Economic growth is high on the agenda of October's plenary session of the Communist Party of China Central Committee, which will cover the 13th Five-year Plan (2016-2020).
These five years are critical if Chinese leaders are to realize their goals of doubling 2010 GDP and per capita income and completing the building of a moderately prosperous society by 2020.
"China's potential growth can exceed 7 percent," said Tsinghua University economist Hu Angang, using the technical term for the maximum pace an economy can sustain over the medium to long term without stoking inflation.
"China set a growth target of 7 percent for the 2011-2015 period, but the de facto annual growth was 7.8 percent on average. Potential growth will be lower in the 2016-2020 period, but it should be above 7 percent. I expect the de facto annual growth to be around 7.5 percent," Hu said.
Fan Gang, an advisor to the central bank monetary policy committee, said he was confident of 7-percent growth in the long run and that more pessimistic analysts "had not taken cyclical factors such as overcapacity into account." He believes the problem of overproduction by China's industries will ease sooner rather than later.
"China is still in a relatively high growth range. The growth rate of 7 percent or above could last till 2023 backed by the three state strategies [the Belt and Road regional infrastructure and trade network, greater integration of Beijing, Tianjin and Hebei Province, and the Yangtze River Economic Belt], deepening reform, industrial upgrading and urbanization," said Liu Wei, deputy president of Peking University.

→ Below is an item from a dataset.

directions unless one is named. Relaxation times were summed over 10,625 wavevectors, with a correction of ours for the longer waves that this mesh misses. That takes the crystal's own rates to fall as the square of the frequency. Against a mesh four times as fine near Γ, in r²SCAN, it put pure Si's conductivity 3% too high, and a strong scatterer's there 8% too high at 1e20 per cm³ and 15 to 19% at 1e21. What the full solution of the Boltzmann equation adds to them was taken as a ratio from 2,025 wavevectors, and the tunnelling between branches was added."], "known_error": "This method missed our pass mark against measurements at 300 K. For 11 impurities that give few free carriers, r²SCAN's added thermal resistivity is typically off by a factor of 1.6, either way, where the mark was 1.5. The worst is off by 2.8, and the conductivity itself typically by 16%. Of 21 pairs of their samples that differ clearly, 16 are in the right order. A twelfth impurity gave no result. The change in the force constants is cut off beyond the nearest atoms, in every method alike. Against r²SCAN's own forces for a frozen sound wave, on ten dopants, that put the bonds' part of the scattering off by about 10% in the middle of the acoustic band, and by a typical factor of 1.5 (2.7 at worst) at the lowest frequencies tested, either way. Against published calculations of 12 defects, r²SCAN's added resistivity is within 35% for nine. For three shallow dopants it's about two to five times smaller than theirs, which we haven't explained."}, "results": {"r²SCAN": {"mean_conductivity_at_300_K_W_per_m_K": {"pure": 345, "1e17 per cm³": 344, "1e18 per cm³": 343, "1e19 per cm³": 331, "1e20 per cm³": 260, "1e21 per cm³": 135}, "defects_per_cm3_that_lower_it_by": {"a tenth": 2.9e+19, "half": 4.9e+20}, "with_1e20_defects_per_cm3": {"fall_at_300_K_percent": 24, "added_thermal_resistivity_at_300_K_m_K_per_kW": 0.94, "conductivity_at_300_K_with_part_of_the_scattering_W_per_m_K": {"the change of mass alone": 296, "the change of the bonds alone": 265}, "other_conductivities_W_per_m_K": {"across c, at 300 K": {"pure": 354, "with_defects": 268}, "along c, at 300 K": {"pure": 326, "with_defects": 246}, "at 200 K": {"pure": 743, "with_defects": 477}, "at 400 K": {"pure": 222, "with_defects": 180}, "at 600 K": {"pure": 130, "with_defects": 114}, "with boundaries that limit free paths to 20 nm, at 300 K": {"pure": 36.8, "with_defects": 31.6}, "with boundaries that limit free paths to 100 nm, at 300 K": {"pure": 103, "with_defects": 77.4}, "with boundaries that limit free paths to 1000 nm, at 300 K": {"pure": 227, "with_defects": 162}}, "below_which_half_of_the_heat_is_carried_by_relaxation_times_at_300_K": {"frequency_THz": {"pure": 5.3, "with_defects": 4.3}, "free_path_nm": {"pure": 290, "with_defects": 430}}, "mean_scattering_rates_of_phonons_at_300_K_per_ns": {"2 THz": {"by_the_defects": 0.072, "by_their_mass_alone": 0.039, "by_their_bonds_alone": 0.038, "in_the_pure_crystal": 3.3}, "3 THz": {"by_the_defects": 0.41, "by_their_mass_alone": 0.19, "by_their_bonds_alone": 0.27, "in_the_pure_crystal": 7.0}, "4 THz": {"by_the_defects": 1.5, "by_their_mass_alone": 0.59, "by_their_bonds_alone": 1.1, "in_the_pure_crystal": 13}, "6 THz": {"by_the_defects": 9.0, "by_their_mass_alone": 3.0, "by_their_bonds_alone": 8.7, "in_the_pure_crystal": 32}, "8 THz": {"by_the_defects": 50, "by_their_mass_alone": 17, "by_their_bonds_alone": 49, "in_the_pure_crystal": 63}, "12 THz": {"by_the_defects": 110, "by_their_mass_alone": 63, "by_their_bonds_alone": 52, "in_the_pure_crystal": 150}}}, "resonance": "no clear one up to 13 THz, below which over 90% of the pure crystal's heat is carried", "the_guest's_neighbours": [{"to": "1 N", "distance_Å": 1.66, "stretching_constant_eV_per_Å2": 2.0}, {"to": "3 N", "distance_Å": 1.68, "stretching_constant_eV_per_Å2": 0.6}], "Al's_neighbours_in_the_pure_crystal": [{"to": "3 N", "distance_Å": 1.89, "stretching_constant_eV_per_Å2": 9.0}, {"to": "1 N", "distance_Å": 1.9, "stretching_constant_eV_per_Å2": 8.2}], "principal_stiffnesses_against_moving_that_atom_alone_eV_per_Å2": {"B": [15.5, 15.5, 17.0], "Al in the pure crystal": [20.8, 23.0, 23.0]}}, "HSE06": {"mean_conductivity_at_300_K_W_per_m_K": {"pure": 340, "1e17 per cm³": 340, "1e18 per cm³": 339, "1e19 per cm³": 327, "1e20 per cm³": 257, "1e21 per cm³": 133}, "defects_per_cm3_that_lower_it_by": {"a tenth": 2.9e+19, "half": 4.9e+20}, "with_1e20_defects_per_cm3": {"fall_at_300_K_percent": 24, "added_thermal_resistivity_at_300_K_m_K_per_kW": 0.95, "conductivity_at_300_K_with_part_of_the_scattering_W_per_m_K": {"the change of mass alone": 293, "the change of the bonds alone": 266}, "other_conductivities_W_per_m_K": {"across c, at 300 K": {"pure": 349, "with_defects": 265}, "along c, at 300 K": {"pure": 322, "with_defects": 243}, "at 200 K": {"pure": 731, "with_defects": 469}, "at 400 K": {"pure": 219, "with_defects": 179}, "at 600 K": {"pure": 129, "with_defects": 113}, "with boundaries that limit free paths to 20 nm, at 300 K": {"pure": 36.8, "with_defects": 31.6}, "with boundaries that limit free paths to 100 nm, at 300 K": {"pure": 102, "with_defects": 76.9}, "with boundaries that limit free paths to 1000 nm, at 300 K": {"pure": 225, "with_defects": 160}}, "below_which_half_of_the_heat_is_carried_by_relaxation_times_at_300_K": {"frequency_THz": {"pure": 5.2, "with_defects": 4.3}, "free_path_nm": {"pure": 280, "with_defects": 420}}, "mean_scattering_rates_of_phonons_at_300_K_per_ns": {"2 THz": {"by_the_defects": 0.076, "by_their_mass_alone": 0.04, "by_their_bonds_alone": 0.041, "in_the_pure_crystal": 3.3}, "3 THz": {"by_the_defects": 0.44, "by_their_mass_alone": 0.2, "by_their_bonds_alone": 0.28, "in_the_pure_crystal": 7.3}, "4 THz": {"by_the_defects": 1.6, "by_their_mass_alone": 0.6, "by_their_bonds_alone": 1.2, "in_the_pure_crystal": 14}, "6 THz": {"by_the_defects": 9.6, "by_their_mass_alone": 3.1, "by_their_bonds_alone": 8.5, "in_the_pure_crystal": 32}, "8 THz": {"by_the_defects": 53, "by_their_mass_alone": 18, "by_their_bonds_alone": 49, "in_the_pure_crystal": 66}, "12 THz": {"by_the_defects": 110, "by_their_mass_alone": 64, "by_their_bonds_alone": 44, "in_the_pure_crystal": 150}}}, "resonance": "no clear one up to 13 THz, below which over 90% of the pure crystal's heat is carried", "the_guest's_neighbours": [{"to": "1 N", "distance_Å": 1.65, "stretching_constant_eV_per_Å2": 2.9}, {"to": "3 N", "distance_Å": 1.69, "stretching_constant_eV_per_Å2": 0.6}], "Al's_neighbours_in_the_pure_crystal": [{"to": "3 N", "distance_Å": 1.89, "stretching_constant_eV_per_Å2": 8.8}, {"to": "1 N", "distance_Å": 1.9, "stretching_constant_eV_per_Å2": 7.9}], "principal_stiffnesses_against_moving_that_atom_alone_eV_per_Å2": {"B": [16.6, 16.6, 18.1], "Al in the pure crystal": [20.6, 22.8, 22.8]}}, "PBEsol": {"mean_conductivity_at_300_K_W_per_m_K": {"pure": 313, "1e17 per cm³": 312, "1e18 per cm³": 311, "1e19 per cm³": 300, "1e20 per cm³": 233, "1e21 per cm³": 117}, "defects_per_cm3_that_lower_it_by": {"a tenth": 2.7e+19, "half": 4.4e+20}, "with_1e20_defects_per_cm3": {"fall_at_300_K_percent": 25, "added_thermal_resistivity_at_300_K_m_K_per_kW": 1.1, "conductivity_at_300_K_with_part_of_the_scattering_W_per_m_K": {"the change of mass alone": 269, "the change of the bonds alone": 243}, "other_conductivities_W_per_m_K": {"across c, at 300 K": {"pure": 321, "with_defects": 240}, "along c, at 300 K": {"pure": 297, "with_defects": 220}, "at 200 K": {"pure": 658, "with_defects": 413}, "at 400 K": {"pure": 203, "with_defects": 164}, "at 600 K": {"pure": 119, "with_defects": 104}, "with boundaries that limit free paths to 20 nm, at 300 K": {"pure": 35.5, "with_defects": 30.5}, "with boundaries that limit free paths to 100 nm, at 300 K": {"pure": 97.7, "with_defects": 73.3}, "with boundaries that limit free paths to 1000 nm, at 300 K": {"pure": 212, "with_defects": 150}}, "below_which_half_of_the_heat_is_carried_by_relaxation_times_at_300_K": {"frequency_THz": {"pure": 5.2, "with_defects": 4.2}, "free_path_nm": {"pure": 270, "with_defects": 390}}, "mean_scattering_rates_of_phonons_at_300_K_per_ns": {"2 THz": {"by_the_defects": 0.093, "by_their_mass_alone": 0.045, "by_their_bonds_alone": 0.052, "in_the_pure_crystal": 3.7}, "3 THz": {"by_the_defects": 0.55, "by_their_mass_alone": 0.22, "by_their_bonds_alone": 0.37, "in_the_pure_crystal": 7.8}, "4 THz": {"by_the_defects": 2.0, "by_their_mass_alone": 0.69, "by_their_bonds_alone": 1.5, "in_the_pure_crystal": 15}, "6 THz": {"by_the_defects": 13, "by_their_mass_alone": 3.7, "by_their_bonds_alone": 11, "in_the_pure_crystal": 36}, "8 THz": {"by_the_defects": 61, "by_their_mass_alone": 21, "by_their_bonds_alone": 55, "in_the_pure_crystal": 70}, "12 THz": {"by_the_defects": 120, "by_their_mass_alone": 70, "by_their_bonds_alone": 38, "in_the_pure_crystal": 180}}}, "resonance": "no clear one up to 12 THz, below which over 90% of the pure crystal's heat is carried", "the_guest's_neighbours": [{"to": "1 N", "distance_Å": 1.64, "stretching_constant_eV_per_Å2": 3.3}, {"to": "3 N", "distance_Å": 1.68, "stretching_constant_eV_per_Å2": 1.0}], "Al's_neighbours_in_the_pure_crystal": [{"to": "3 N", "distance_Å": 1.89, "stretching_constant_eV_per_Å2": 8.8}, {"to": "1 N", "distance_Å": 1.9, "stretching_constant_eV_per_Å2": 7.9}], "principal_stiffnesses_against_moving_that_atom_alone_eV_per_Å2": {"B": [15.9, 15.9, 17.4], "Al in the pure crystal": [19.6, 21.8, 21.8]}}}, "agreement": "At 300 K, 1e20 of these defects per cm³ lower the mean conductivity by 24% in r²SCAN, 24% in HSE06 and 25% in PBEsol. So the methods agree closely on the added resistivity, whose largest value is 1.16 times the smallest. Beside that of the Al that it replaces, the guest's mean stiffness is 28% lower in r²SCAN, 23% lower in HSE06 and 22% lower in PBEsol. In every method the change of the bonds alone scatters more than that of mass. In every method no clear resonance was found.", "structure": {"host": {"cell_in_Å": {"r²SCAN": {"a": 3.105, "c": 4.976}, "HSE06": {"a": 3.104, "c": 4.975}, "PBEsol": {"a": 3.113, "c": 4.982}}, "sites_in_r²SCAN": [["Al", "2b", 0.3333, 0.6667, 0.0017], ["N", "2b", 0.3333, 0.6667, 0.3833]], "starting_structure": "a measured one from the Crystallography Open Database"}, "the_guest's_place_in_r²SCAN_as_fractions_of_the_cell": [0.333, 0.667, 0.009], "nearby_atoms_in_r²SCAN_in_Å_from_the_guest_with_x_along_a_and_y_in_the_plane_of_a_and_b": [["B", 0.0, 0.0, 0.0], ["N", 0.0, 0.0, 1.66], ["N", 1.38, -0.79, -0.56], ["N", 0.0, 1.59, -0.56], ["N", -1.38, -0.79, -0.55], ["Al", 1.53, -0.88, 2.39], ["Al", 0.0, 1.77, 2.39], ["Al", -1.53, -0.89, 2.39], ["Al", 1.51, -0.87, -2.48], ["Al", 0.0, 1.75, -2.48], ["Al", -1.51, -0.87, -2.48], ["Al", -1.54, 2.64, -0.03], ["Al", 1.51, -2.65, -0.03], ["Al", 3.05, 0.01, -0.03], ["Al", 1.54, 2.64, -0.03], ["Al", -3.05, 0.01, -0.03], ["Al", -1.51, -2.65, -0.03], ["N", 0.0, 0.0, -3.15]]}, "notes": {"on all the methods": ["These values are for this defect alone, spread at random, with no clusters or precipitates. The higher concentrations may be far more than the crystal can dissolve.", "Spin–orbit coupling is left out.", "In r²SCAN, the added resistivity at 1e20 per cm³ changes by 1% on the coarser mesh of wavevectors, by relaxation times, and by 1.4% if the second neighbours' own force constants come from the strain alone.", "The pure crystal's own force constants and scattering rates were calculated once beforehand, in 183 core-hours, which the runs below leave out."]}, "run_times": ["r²SCAN relaxation in VASP, 2 runs (72 to 192 atoms): 442 to 558 s each on 32 vCPUs (AMD EPYC, Intel Xeon).", "r²SCAN relaxation in VASP (72 atoms): 47 s on 16 vCPUs (AMD EPYC).", "r²SCAN force constants in VASP (72 atoms): 1,904 s on 16 vCPUs (AMD EPYC).", "the change in the force constants, and the supercell's stability, 4 runs: 1 to 2 s each on 4 vCPUs (AMD EPYC, Intel Xeon).", "r²SCAN force constants in VASP, 2 runs (192 atoms): 1,436 to 2,041 s each on 32 vCPUs (AMD EPYC).", "the T-matrix, and the Boltzmann equation in phono3py, 3 runs: 158 to 228 s each on 16 vCPUs (AMD EPYC, Intel Xeon).", "HSE06 relaxation in VASP (72 atoms): 240 s on 16 vCPUs (Intel Xeon).", "HSE06 force constants in VASP (72 atoms): 1,146 s on 16 vCPUs (AMD EPYC).", "PBEsol relaxation in VASP (72 atoms): 76 s on 16 vCPUs (Intel Xeon).", "PBEsol force constants in VASP (72 atoms): 266 s on 16 vCPUs (Intel Xeon)."]}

Wang Yiming, deputy director of the Development Research Center of the State Council, predicted the economy will resist looming downward pressure thanks to emerging favorable conditions.
These include industrialization and urbanization, openings for Chinese enterprises during global economic adjustment, and increasing consumption, according to Wang.
Enormous investment opportunities lie in areas including poverty reduction, environmental protection, water conservation and urban renovation, he added.
Economists also believe official campaigns to integrate technology such as cloud computing, robots and new materials with traditional industries, and to develop the country's central and western regions will also aid growth.
However, as policymakers have accepted China entering a period of plateauing but more stable economic growth, and one of great strategic opportunities but also complicated challenges, Wang advised them to perfect macro regulation by improving fiscal and monetary policies and to be on the lookout for risks to prevent economic volatility.
The government should back reforms to create growth momentum, and stimulate innovation and entrepreneurship in high-tech industries, he added.
Ba Shusong, chief economist at the China Banking Association, pointed to various issues hampering growth. As the criteria used to evaluate officials' performance change, local officials might be less motivated in wooing investment, Ba said, also citing rising labor costs as a problem.